Yes, I did say I'm a bit of a food snob but for goodness sakes it's a holiday! Peel a fucking potato! Fine you don't have to make your own bread for the stuffing but can you at least buy bread and season it yourself? And the gravy! I don't even know what it's made from. I do know it's very light colored, very thick and very lumpy. Last year I came into the kitchen just as the turkey was being taken out of the oven. It was upside down (breast side down) and no one even realized it. Mother in law was concerned about the doneness because the little thermometer thingy didn't pop out and the bird just looked weird. I said, "that's because it's upside down" and they all looked at me like I had sprouted turkey feathers. Mother in law and sister in law look at it and then back at me and said, "how did you know that? We stared and stared at it and couldn't figure out why it looked so strange, you see it for a few seconds and you knew?" I wanted to say, "because I have a brain and eyes?" But I just said, "the legs are pointed in the wrong direction" or something like that. They shrugged and went back to work. It was then that I witnessed maybe the most heinous food crime I have ever seen. Father in law came and took the bird out of the pan and then mother in law proceeded to dump, yes dump, all the delicious turkey juices in the pan down the drain! I seriously and quite audibly, gasped. And again they all looked at me like I suddenly had a big red turkey waddle under my neck and put my hand over my mouth and walked out of the kitchen in horror.

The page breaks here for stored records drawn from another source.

Estimates, from a fitted model

# ML-estimated C44 [gigapascals]; ML-estimated shear modulus G [GPa]; ML-estimated atomic volume Ω [Å³]; ML-estimated formation enthalpy [eV per atom]
DyCo2O2C: 50, 71, 11.4, -1.5
cubic YSb0.08P0.92 (No. 225): 49, 59, 23, -1.8
TmMn4VTe6O20: 31, 29, 14.5, -1.8
EuMn4Si8: 100, 100, 14.1, -0.38
ordered Si0.4Sn0.6O2: 100, 110, 10.8, -2.4
RbLiSeO4: 14, 14, 16.6, -1.7
Nd2MnO4: 60, 61, 13.9, -3.3
GdCl3O12: 13, 16, 13.4, -0.71
Fe3Sb2ZnO9: 72, 68, 11.1, -1.7
Ta3.5Ge0.5: 90, 90, 17.7, -0.16
Co2.6Al0.4O4: 90, 80, 9.2, -1.6
Cs2Br6Se: 9, 7.1, 34, -1.1
GaSi2Ni: 76, 63, 14.2, -0.28
MnICu2: 20, 18, 20, -0.18
rhombohedral Sr0.0005Ca0.0095Mg0.01Mn0.98CO3 (No. 167): 44, 48, 10.3, -1.9
Lu5MnBi3: 32, 34, 26, -0.68
TiN1.67Nb0.3: 150, 160, 9.9, -1.5
AsF3: 7.3, 7.0, 16.5, -2.2
ScTa2BrO6: 35, 49, 14.9, -3.1
Ta0.92As0.8Ga0.2: 80, 90, 17.2, -0.52
Rb6CoOs3F21: 13, 12, 16.2, -2.5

# ML estimates for known or invented materials (not simulated directly)

Formula, Functional, Remark, Barrier height ΦBn [eV]
Im-3m Mo(110) on Fm-3m BaS(100), ML-r²SCAN+rVV10 with HSE06 band edges, this method failed a lab check, 0.15
P63/mmc Zr(10-10) on P-31m InSiTe3(0001), ML-r²SCAN+rVV10 with HSE06 band edges, this method failed a lab check, 0.15
film of nickel arsenide (10-10) on tin(IV) fluoride (001), ML-r²SCAN+rVV10 with HSE06 band edges, this method failed a lab check, 0.05
film of Ag3Sn(100) on hafnium triselenide (001), ML-r²SCAN+rVV10 with HSE06 band edges, this method failed a lab check, 0.18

Estimates, from a fitted model

Take the ML-estimated elastic constant C12 of Rb2LiBiF6 (Fm-3m) to be 36 GPa.
Take the ML-estimated elastic constant C12 of Ca4LaTa3CuO14 to be 120 GPa.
compound  method  remark  result
ZrTaP amorphous alloy (atomic ratio Zr:Ta:P = 52:41:7)  ML-r²SCAN  a learned potential made the glass  formation energy -0.04 eV per atom
a-Si–La–O (20.8 at.% Si, 15.1 at.% La and 64.2 at.% O)  an ML model of a learned potential  -  ρ_mass 4.16 g/cm³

{"formula": "CaHf0.5Ti0.5O3/Ba0.5Sr0.5TiO3 on PbSnO3(001)", "xc": "an ML model of a dielectric-dependent hybrid + SOC", "remark": "this method failed a lab check", "electron barrier from the first layer into the second [eV]": -0.99}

Properties predicted by machine learning for possibly hypothetical materials (not first-principles results).

[ML-HSE06] Nb3SBr7 in P3m1, Se on Br's site (remark: further charges may be stable): (0/-1) CTL above the VBM = 0.98 eV
[ML-HSE06] cadmium magnesium telluride CdMg₃Te₄ in P4̄3m, lithium-on-cadmium substitution (remark: further charges may be stable): (0/-1) CTL above the VBM = 0.41 eV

formula, method, electron barrier [eV]
Fe (110) coating on HfO2 (110) (polar orthorhombic hafnia type), ML-r2SCAN+rVV10 with HSE06 band edges, 2.4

# Output of a DFT surrogate for possibly hypothetical materials (not calculations)

crystal  functional  valence band offset (SrMg2N2 relative to Ca2Al2O5) [eV]
P-3m1 SrMg2N2(0001) on Ima2 Ca2Al2O5(010)  ML-r2SCAN+rVV10 with HSE06 band edges  2.34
# Output of a DFT surrogate for materials that may not exist (not first-principles results)

ML-DFT-HSE06 gives TiNbBO6 (P-421m) a predicted band gap of 3.40 eV.
ML-DFT-HSE06 predicts that tetragonal strontium molybdenum nitride Sr$_{3}$Mo$_{2}$N$_{6}$ (I4/mmm, tetragonal) has a predicted band gap of 0.00 eV.
ML-HSEsol predicts that rhombohedral lutetium yttrium germanide LuY$_{3}$Ge$_{3}$ (R3c, rhombohedral) has a predicted band gap of 0.00 eV.
ML-DFT-HSE06 gives rhombohedral YBO$_{3}$ (R32, rhombohedral) a predicted band gap of 6.78 eV.
ML-DFT-HSE06 predicts that rhombohedral cesium copper fluoride CsCuF$_{3}$ (R$\bar{3}$m, rhombohedral) has a predicted band gap of 4.24 eV.
ML-HSEsol predicts that triclinic KCu$_{15}$InGa$_{8}$Fe$_{7}$Te$_{32}$ (P1, triclinic) has a predicted band gap of 0.64 eV.
ML-HSE06 with spin-orbit coupling predicts that In3Ga21Sn8Bi16 (Fmm2) has a predicted band gap of 0.00 eV.
ML-DFT-HSE06 predicts that tetragonal Ba$_{3}$Cu$_{2}$Sc$_{2}$P$_{2}$O$_{5}$ (I4/mmm, tetragonal) has a predicted band gap of 0.00 eV.
ML-G0W0 with spin-orbit coupling predicts that Ba4Sr3Si4As3P7 (R-3c) has a predicted band gap of 2.04 eV.
ML-DFT-HSE06 gives triclinic Na$_{3}$Ti$_{3}$NbOF$_{19}$ (P$\bar{1}$, triclinic) a predicted band gap of 3.96 eV.
ML-DFT-HSE06 predicts that monoclinic thallium tantalum sulfide TlTaS$_{4}$ (C2/c, monoclinic) has a predicted band gap of 1.65 eV.
ML-GW (G0W0 from r²SCAN) predicts that orthorhombic gallium oxide GaO (Immm, orthorhombic) has a predicted band gap of 3.70 eV.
Properties predicted by machine learning for possibly hypothetical materials (not first-principles results):

crystal	space group	method	mean electron mass [m_e]
orthorhombic Al2RhLaO6	Cmc21	ML-r2SCAN, without spin-orbit coupling, over all directions	2.18
monoclinic MoAl2Zr2Se5S4	P21/c	ML-r2SCAN+rVV10	1.54
Sc2Tl3Ni3IrCl18	P-4m2	ML-r2SCAN+U+rVV10	8.3
Zr2PtRhBi2	Pm	ML-r²SCAN	0.81
tetragonal HgK2SiS4	I-42m	ML-r2SCAN+rVV10	0.42
monoclinic MgN2I2	C2/m	ML-r2SCAN+rVV10	0.88
monoclinic BiSr3P	P21/c	ML-r2SCAN+rVV10	0.167
hexagonal GeAs2O7	P63/m	ML-r²SCAN	0.44
Ag2HgZnF4	I-42m	ML-r²SCAN	0.60
triclinic Pd3SnI4Br2	P-1	ML-r2SCAN+rVV10	0.84
rhombohedral In2LiRbCl8	R-3	ML-r2SCAN+rVV10	0.61
monoclinic ZnF2SeCl2	C2/c	ML-r2SCAN+rVV10	1.93
Mn2Be2B4S5O5	P-1	ML-r²SCAN	3.1
triclinic Mn3YSiSb4O18	P-1	ML-r2SCAN+U	4.3
FrTl2Cl3	I4/mmm	ML-r2SCAN+rVV10	0.53
trigonal Mn2CaCl6	P-31m	ML-r2SCAN+U+rVV10	4.7
triclinic TaFrSiS5	P-1	ML-r2SCAN+rVV10	0.65
orthorhombic BaSbN2Cl	Cmcm	ML-r2SCAN+rVV10	0.48
monoclinic Hg3Ga4Tl3Na3K4Te9	C2/m	ML-r2SCAN+rVV10	0.35
AgCuFeH6	C2/c	ML-r2SCAN+U	1.25
monoclinic In3AgSb2Se2	C2	ML-r²SCAN	0.050
trigonal RhPt2RbSe6	P-31m	ML-r2SCAN+rVV10	0.68
monoclinic CuH5C10N2F3	C2/m	ML-r2SCAN+rVV10	13.2
triclinic C24H28Co2	P-1	ML-r2SCAN+rVV10	6.7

# Properties predicted by machine learning for known or invented materials

Crystal & Space group & System & Method & Tensile surface stress averaged over directions [N/m] \\
\hline
Zr$_{5}$Se$_{4}$ & I4/m & (100) surface & ML-r²SCAN & -0.16 \\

ML estimates for materials that may not exist (not first-principles results):

scandium copper antimonide Sc3Cu4Sb2 in C2/m, No. 12 by ML-DFT (r2SCAN) → bulk modulus 96 GPa
tungsten (W) in Pm-3n, No. 223, dilute La dopant by ML-DFT (r2SCAN) → enthalpy of solution from the pure element 5.23 eV
ruthenium tin telluride RuSnTe in P21/c, No. 14 by ML-DFT (r2SCAN) → electronic dielectric constant 21.8
KSrMgNbO6 in F-43m by ML-DFT (r2SCAN) → ΔH_f -2.61 eV per atom
a-La19.7Si16.8Ti3.6O38.9N21 by ML-DFT (r2SCAN) (remark: a learned potential made the glass) → predicted band gap E_g including band-tail states 2.70 eV
BAs(001) with a V2C overlayer by ML-DFT (r2SCAN) → interface energy 1.71 J/m2
Ag2 Ga2 Se3 Te1 in C2, No. 5, Mg on the Ga site by ML-hybrid DFT (HSE06) (remark: further charges may be stable) → (1-/0) level relative to the valence band maximum 0.02 eV
Cd6 Cs8 Hg1 Mg6 Te18 Th1 in P21, No. 4 by ML-r2SCAN+rVV10 → ΔH_f -1.04 eV per atom
Sn(100) on PbF2(111) (fluorite structure) by ML-r2SCAN+rVV10 (remark: this method failed a lab check) → work of separation W_sep 0.38 J/m2
YCuTe2 in P3m1, temperature: 300 by ML-r2SCAN+rVV10 → directionally averaged lattice thermal conductivity κ_l at 300 K for a monoisotopic composition (Peierls–Boltzmann equation, r2SCAN) 3.9 W/(m·K)
Ti in the Ir matrix (T = 800 K) by ML-DFT (r2SCAN) → free energy of grain boundary segregation -0.20 eV
lanthanum (La) in P63/mmc, No. 194, dilute Ba dopant by ML-DFT (r2SCAN) → enthalpy of solution from the pure element 0.49 eV
intermetallic Ba4Pt2Al3 in C2/m, No. 12 by ML-DFT (r2SCAN) → ΔH_f -0.62 eV per atom
amorphous As51Te49 by ML-r2SCAN+rVV10 (remark: a learned potential made the glass) → material density 5.34 g/cc
vanadium molybdenum antimonide V5MoSb3 in P63/mcm, No. 193, (11-22) surface by ML-DFT (r2SCAN) → surface energy σ 1.25 J/m2
intermetallic HfZrRhCu in Amm2, No. 38 by ML-DFT (r2SCAN) → predicted energy band gap 0.00 eV
amorphous Si68La17P15 oxynitride with 81% N by ML-r2SCAN+rVV10 (remark: a learned potential made the glass) → material density 3.79 g/cc
W3Hf on amorphous HfO2 by ML-DFT (r2SCAN) (remark: a learned potential made the glass) → work of separation with slabs frozen at the interface geometry 3.45 J/m2
Ca13AlTe7Se7 in R3, (01-12) surface by ML-DFT (r2SCAN) → surface energy σ 0.46 J/m2
RuAl(110) on V2C(111) (ζ-Fe2N structure) by ML-r2SCAN+rVV10 (remark: this method failed a lab check) → work of separation W_sep 3.91 J/m2
bilayer HfSe3 by ML-r2SCAN+rVV10 (remark: this method failed a lab check) → ideal work of separation 0.339 J/m2
magnesium telluride (MgTe) in R-3m, No. 166, Mg hopping between interstitial positions, ion charge: 2, path: the easiest by ML-r2SCAN+rVV10 on a learned potential's paths → migration barrier 0.59 eV
Ba3 O7 Si2 in Fmm2, No. 42, interchange of one Ba atom and one Si atom, charge: 0 by ML-DFT (r2SCAN) → antisite pair formation energy (nearby sites) 6.13 eV
9R perovskite barium metasilicate, La on the Ba site, in the growth that favours it most by ML-r2SCAN with HSE06 band edges (remark: further charges may be stable) → defect formation energy E^f for a mid-gap Fermi level -0.80 eV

My contributions to the dinner are cornbread and broccoli rice casserole. The casserole in the past, before I knew any better, had been made with cream of crap soup and other atrocities like Cheez Whiz, but I redid the recipe so that it uses actual mushrooms, Bechamel sauce and real cheddar cheese. It's about a zillion times better. So generally speaking I eat turkey, cranberry sauce (which surprisingly, mother in law actually makes), my dishes, and sweet potatoes. Everything else stays off my plate, which basically means I don't over eat on Thanksgiving, so I guess I am thankful for that.
Nice segue... being thankful. Yes, it's true even with all my bitching and complaining about a dinner I'm not really fond of, I am thankful that I get to be in a place where I can have a dinner. I'm thankful for my family even though at times I want to smack them upside the head. I am thankful for my friends, old and new. I am thankful that I know love. I am thankful for my kitties. I am thankful for the music that fills my life every day. I am thankful for you.